* U.S. stocks bounce back from Monday technology sell-off
* U.S. bond yields off Monday lows (Updates with early U.S. market activity; changes dateline; previous LONDON)
By Caroline Valetkevitch
NEW YORK, June 4 (Reuters) - Global stock indexes climbed on Tuesday as investors weighed the possibility of an interest rate cut from the Federal Reserve, while yields on 10-year U.S Treasuries moved higher.
Stocks held early gains and Treasury yields briefly trimmed their increase after Fed Chairman Jerome Powell said the central bank will respond “as appropriate” to the risks posed by a global trade war and other recent developments.
His remarks followed St. Louis Fed President James Bullard’s comments late on Monday that a rate cut “may be warranted soon.”
Strategists said Powell’s comments suggested the Fed is considering its options.
“Investors are taking comfort in what appears to be a Fed that is contemplating cutting rates if the economy materially slows down,” said Michael Geraghty, equity strategist at Cornerstone Capital Group in New York.
In a brief statement included as part of a speech on broader monetary policy issues, Powell said the Fed was “closely monitoring the implications” of a trade dispute.
The United States’ trade war with China and other countries has been escalating in recent weeks.

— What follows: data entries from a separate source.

Machine-learning estimates, not calculations

| Crystal | Symmetry | Case | Functional | Remark | Result |
|---|---|---|---|---|---|
| 4H-SiC | - | Cl on the C sublattice paired with substitutional O on the C site at nearest-neighbour distance | ML-predicted HSE06 | - | binding energy of the complex formed via Cl_C(0) + O_C(0) → Cl_C–O_C(0) 1.25 eV |
| Hf0.5Zr0.5O2 in hafnia's polar orthorhombic form, with Hf and Zr in alternate (001) planes | - | substitutional La on the Zr site next to a single Li interstitial | ML-HSE06 | shallow levels aren't counted | transition level for -2/-3 relative to the VBM 5.54 eV |
| monoclinic HfO2 | - | complex of an extra Cr atom between lattice sites and one Ti atom in place of a host Hf atom at nearest-neighbour separation | ML-estimated HSE06 | shallow levels aren't counted | transition level for +3/+2 relative to the VBM 2.08 eV |
| cubic In2O3 | - | complex of Be in place of one In atom and P at an O site | estimated HSE06 | shallow levels aren't counted | +2/0 level below the conduction band minimum 0.24 eV |
| zinc-blende ZnSe | F-43m | P_Se-Re_Zn complex | estimated HSE06 | - | binding energy when E_F lies at mid-gap 0.88 eV |
| ceria (CeO2) | Fm-3m | carbon on the oxygen site next to substitutional yttrium on the cerium sublattice | ML-estimated HSE06 | - | energy gain upon C_O(+6) + Y_Ce(-1) → C_O–Y_Ce(+5) 1.44 eV |
| rock-salt MgO | - | Ti on the Mg site paired with interstitial Li | estimated HSE06 | shallow levels aren't counted | (+1/0) level measured from the valence band maximum 6.31 eV |
| monoclinic ZrO2 | - | Se at an O site paired with an extra, interstitial Co atom | ML-estimated HSE06 | - | Fermi-level-dependent binding energy at the host's own trapped hole's level -1.62 eV |
| α-quartz SiO2 | - | Te on O's site next to a vacancy of Si | estimated HSE06 | shallow levels aren't counted | position of the -1/-2 level above the VBM 5.66 eV |
| bulk 2H-WS2 | - | gallium replacing a sulfur atom next to a tungsten vacancy | ML-HSE06 | shallow levels aren't counted | transition level for +1/0 relative to the VBM 0.11 eV |
| β-Si3N4 | - | Sn_Si substitutional defect and one Al atom in place of a host Si atom on neighbouring sites | ML-estimated HSE06 | - | binding energy (positive if they attract) (Al_Si(0) + Sn_Si(0) → Al_Si–Sn_Si(0)) 0 eV |
| wurtzite AlN | P63mc | one Sn atom in place of a host Al atom and B at a site normally held by Al side by side | estimated HSE06 | shallow levels aren't counted | +2/+1 ionization level above the VBM 0 eV |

Rough figures, taken from calculations and perturbed at random.

The approximate DFT-HSE06 functional places the transition level ε(0/+1) measured from the VBM for Zn on Al's site next to Zn on Al's site in wurtzite AlN (P63mc) at about 0.21 eV.
Checked the approximate DFT-r2SCAN transition level ε(-3/-2) measured from the VBM for a Ge substitutional on Y (Ge_Y) in bixbyite Y2O3 (remark: some electrons of Ge_Y(-2) may be the host's own; some electrons of Ge_Y(-3) may be the host's own) and got about 3.81 eV.
The value we adopt for the approximate DFT-r2SCAN transition level ε(+1/+2) measured from the VBM of a complex of a Hf substitutional on Ga and the O self-interstitial (Hf_Ga–O_i) in β-Ga2O3 (C2/m, no. 12) is 0.4 eV.
The approximate DFT-HSE06 transition level ε(-4/-3) measured from the VBM for B on Ge's site next to N on Ge's site in diamond-cubic Ge (Fd-3m) is 0.25 eV.

Surrogate-model predictions

With estimated r2SCAN+rVV10, we obtain for cubic Cu(100) grown on tetragonal Ta2B(001) a W_sep of 4.35 J/m^2.

Calculations on orthorhombic PtSi(100) grown on orthorhombic WTe2(001) with estimated r2SCAN+rVV10 yield a W_sep of 0.75 J/m^2.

On Wall Street, stocks bounced back from a sell-off in technology stocks a day earlier, when the Nasdaq also confirmed a correction.
Worries about a clamp-down on the world’s internet and social media giants and mounting recession jitters remained in the background for investors.
The Dow Jones Industrial Average rose 383.44 points, or 1.54%, to 25,203.22, the S&P 500 gained 36.39 points, or 1.33%, to 2,780.84 and the Nasdaq Composite added 117.79 points, or 1.61%, to 7,450.80.
The pan-European STOXX 600 index rose 0.39% and MSCI’s gauge of stocks across the globe gained 0.84%.
In U.S. Treasuries, yields on benchmark 10-year Treasury notes were up 4.00 basis points at 2.121% after falling to 2.061% on Monday, which was their lowest level since September 2017.
Jitters over the global economy have pushed investors into top-rated government bonds and other safety plays in recent weeks.
The dollar index rose 0.13%, with the euro down 0.05% to $1.1234.
The Japanese yen weakened 0.21% versus the greenback at 108.31 per dollar.
In the oil market, U.S. crude rose 0.49% to $53.51 per barrel and Brent.